Private Equity and Entrepreneurship Glossary

Ratchet

A mechanism to prevent dilution. An anti-dilution clause is a contract clause that protects an investor from a reduction in percentage ownership in a company due to the future issuance by the company of additional shares to other entities.

Realization ratio

The ratio of cumulative distributions to paid-in capital. The realization ratio is used as a measure of the distributions from investment results of a private equity partnership compared to the capital under management.

Recapitalization

The reorganization of a company’s capital structure.

Redeemable preferred

Preferred stock that can be redeemed by the owner (usually a venture capital investor) in exchange for a specific sum of money.

Redemption rights

The right of an investor to force the startup company to buy back the shares issued as a result of the investment. In effect, the investor has the right to take back his/her investment and may even negotiate a right to receive an additional sum in excess of the original investment.

Red herring

A preliminary prospectus filed with the Securities and Exchange Commission and containing the details of an IPO offering. The name refers to the disclosure warning printed in red letters on the cover of each preliminary prospectus advising potential investors of the risks involved.

Registration

The process whereby shares of a company are registered with the Securities and Exchange Commission under the Securities Act of 1933 in preparation for a sale of the shares to the public.

Registration rights

The rights of an investor in a startup regarding the registration of a portion of the startup’s shares for sale to the public. Piggyback rights give the shareholders the right to have their shares included in a registration. Demand rights give the shareholders the option to force management to register the company’s shares for a public offering. Often, registration rights are hotly negotiated among venture capitalists in multiple rounds of financing.

Regulation D

Often referred to as simply Reg D

Restricted shares

Shares that cannot be traded in the public markets.

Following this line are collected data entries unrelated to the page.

Crystal & Case & Theory & Remark & Result \\
\hline
reaction in which aqueous acid, as H3O⁺, hydrolyzes the Zr–N bond of a Zr(OH)3-NHZr(OH)3 cluster mimicking an oxidized zirconium nitride surface & 3 further explicit waters, etchant at 1 mol/L, hydrolysis & PBE0-D3(BJ)/SMD//B3LYP-D4 & this method missed its lab check; the change with temperature is unreliable; rough, as its top isn't a saddle; the metal has fewer neighbors than in many solids, so may react far more easily than its film; the metal may hold too few waters; ωB97M-V's barriers on metals are below measured ones; forms with a further bridge, which can be much lower, were left out & log10 of the Eyring rate per bond in s⁻¹ (80 °C, 1 mol/L of etchant) 5.9; log10 of the Eyring rate per bond in s⁻¹ (160 °C, 1 mol/L of etchant) 7.3 \\
cleavage of the In–O bond by HCl in water for the In(OH)F(H2O)-OIn(OH)2(H2O) cluster model of In2O3 & 3 further explicit waters, etchant at 1 mol/L, its parts already together, a path on which the metal first binds the new group & LC-ωPBE-D3(BJ)/SMD//B3LYP-D4 & this method missed its lab check; the change with temperature is unreliable; the metal has fewer neighbors than in many solids, so may react far more easily than its film; the metal may hold too few waters; ωB97M-V's barriers on metals are below measured ones; forms with a further bridge, which can be much lower, were left out & log10 of the Eyring rate per bond in s⁻¹ (80 °C, 1 mol/L of preassociated etchant) 6.4 \\
the aqueous cleavage of the Si-O bond of Si(OSiH3)2(OH)-OSiH3 (a cluster model of SiO2) by acetic acid & 3 further explicit waters, etchant at 1 mol/L, associative path & r²SCAN-D4/SMD//B3LYP-D4 & this method missed its lab check; the change with temperature is unreliable & log10 of the Eyring rate per bond in s⁻¹ (80 °C, 1 mol/L of etchant) -0.4 \\
aqueous cleavage of the Si-Si bond of SiH(OSiH3)(SiH3)-SiH3 (a cluster model of silicon's native oxide) by water & 3 further explicit waters, in pure water, associative path & r²SCAN-D4/SMD//B3LYP-D4 & this method missed its lab check; the change with temperature is unreliable & log10 of the Eyring rate per bond in s⁻¹ (80 °C, in pure water) -3.7; log10 of the Eyring rate per bond in s⁻¹ (160 °C, in pure water) -2.2 \\
HF-promoted aqueous-phase hydrolysis of the Si-O linkage in the Si(OSiH3)2F-OSiH3 cluster representing SiO2 & 3 further explicit waters, etchant at 1 mol/L, associative path & r²SCAN-D4/SMD//B3LYP-D4 & this method missed its lab check; the change with temperature is unreliable & log10 of the Eyring rate per bond in s⁻¹ (80 °C, 1 mol/L of etchant) 2.5 \\
F⁻-mediated splitting of Hf(OH)3-OHf(OH)3 (HfO2 model cluster) at its Hf–O bond under aqueous conditions & 1 further explicit water, etchant at 1 mol/L, a path on which the metal first binds the new group & LC-ωPBE-D3(BJ)/SMD//B3LYP-D4 & this method missed its lab check; the change with temperature is unreliable; the metal has fewer neighbors than in many solids, so may react far more easily than its film; the metal may hold too few waters; with so few waters the separated reactants lie too high, so the etchant seems too reactive; ωB97M-V's barriers on metals are below measured ones; forms with a further bridge, which can be much lower, were left out & log10 of the Eyring rate per bond in s⁻¹ (80 °C, 1 mol/L of etchant) 3.2 \\
F⁻-mediated splitting of VO(OH)2-OVO(OH)2 (V2O5 model cluster) at its V–O bond under aqueous conditions & 3 further explicit waters, etchant at 1 mol/L, a path on which the metal first binds the new group & PBE0-D3(BJ)/SMD//B3LYP-D4 & this method missed its lab check; the change with temperature is unreliable; the metal has fewer neighbors than in many solids, so may react far more easily than its film; the metal may hold too few waters; ωB97M-V's barriers on metals are below measured ones; forms with a further bridge, which can be much lower, were left out & log10 of the Eyring rate per bond in s⁻¹ (80 °C, 1 mol/L of etchant) 6.0 \\
rupture of the Si–F bond in Si(OH)F2-F by hydrolysis in aqueous medium with HF as promoter & 3 further explicit waters, etchant at 1 mol/L, associative path & DLPNO-CCSD(T)/CBS//B3LYP-D4 plus ωB97M-V/SMD solvation & this method missed its lab check; the change with temperature is unreliable & log10 of the Eyring rate per bond in s⁻¹ (80 °C, 1 mol/L of etchant) 1.9 \\
the aqueous cleavage of the Si-Si bond of SiH2F-SiH3 (a cluster model of silicon) by water & 3 further explicit waters, in pure water, associative path & ωB97M-V/C-PCM//B3LYP-D4 & this method missed its lab check; the change with temperature is unreliable; the vibrations don't confirm a saddle & log10 of the Eyring rate per bond in s⁻¹ (80 °C, in pure water) -3.6; log10 of the Eyring rate per bond in s⁻¹ (160 °C, in pure water) -2.0 \\
the aqueous cleavage of the Si-N bond of Si(NHSiH3)2(OH)-NHSiH3 (a cluster model of silicon nitride) by OH⁻ with N(CH3)4⁺ & 3 further explicit waters, etchant at 1 mol/L, its parts already together, associative path & ωB97M-V/C-PCM//B3LYP-D4 & this method missed its lab check; the change with temperature is unreliable; ωB97M-V's Si-N barriers are far below those from measured etch rates & log10 of the Eyring rate per bond in s⁻¹ (80 °C, 1 mol/L of preassociated etchant) 3.0 \\
the aqueous cleavage of the Si-Ge bond of SiH2(OH)-Ge(SiH3)3 (a cluster model of SiGe) by water & 3 further explicit waters, in pure water, associative path & LC-ωPBE-D3(BJ)/SMD//B3LYP-D4 & this method missed its lab check; the change with temperature is unreliable; ωB97M-V's barriers for Ge and SiGe are far above those from measured etch rates & log10 of the Eyring rate per bond in s⁻¹ (80 °C, in pure water) 0.7; log10 of the Eyring rate per bond in s⁻¹ (160 °C, in pure water) 1.6 \\
the aqueous cleavage of the P-O bond of PO(OH)2-OPO(OH)2 (a cluster model of phosphosilicate glass) by HF with H3O⁺ & 3 further explicit waters, etchant at 1 mol/L, its parts already together, associative path & LC-ωPBE-D3(BJ)/SMD//B3LYP-D4 & this method missed its lab check; the change with temperature is unreliable & log10 of the Eyring rate per bond in s⁻¹ (80 °C, 1 mol/L of preassociated etchant) 1.6 \\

Return on investment (ROI)

The proceeds from an investment, during a specific time period, calculated as a percentage of the original investment. Also, net profit after taxes divided by average total assets.

Right of first refusal

A contractual right to participate in a transaction. For example, a venture capitalist may participate in a first round of investment in a startup and request a right of first refusal in any following rounds of investment.

Rights of co-sale with founders

A clause in venture capital investment agreements that allows the VC fund to sell shares at the same time that the founders of a startup choose to sell.

Rights offering

An offering of stock to current shareholders that entitles them to purchase the new issue, usually at a discount.

Risk-free rate

A term used in finance theory to describe the return from investing in a riskless security. In practice, this is often taken to be the return on US Treasury Bills.

Road show

Presentations made in several cities to potential investors and other interested parties. For example, a company will often make a road show to generate interest among institutional investors prior to its IPO.

Rollup

The purchase of relatively smaller companies in a sector by a rapidly growing company in the same sector. The strategy is to create economies of scale. For example, the movie theater industry underwent significant consolidation in the 1960s and 1970s.

“A” round

A financing event whereby angel groups and / or venture capitalists become involved in a fast growth company that was previously financed by founders and their friends and families.

Round

A financing event usually involving several private equity investors.

Royalties

Payments made to patent or copyright owners in exchange for the use of their intellectual property.

Rule 144

A rule of the Securities and Exchange Commission that specifies the conditions under which the holder of shares acquired in a private transaction may sell those shares in the public markets.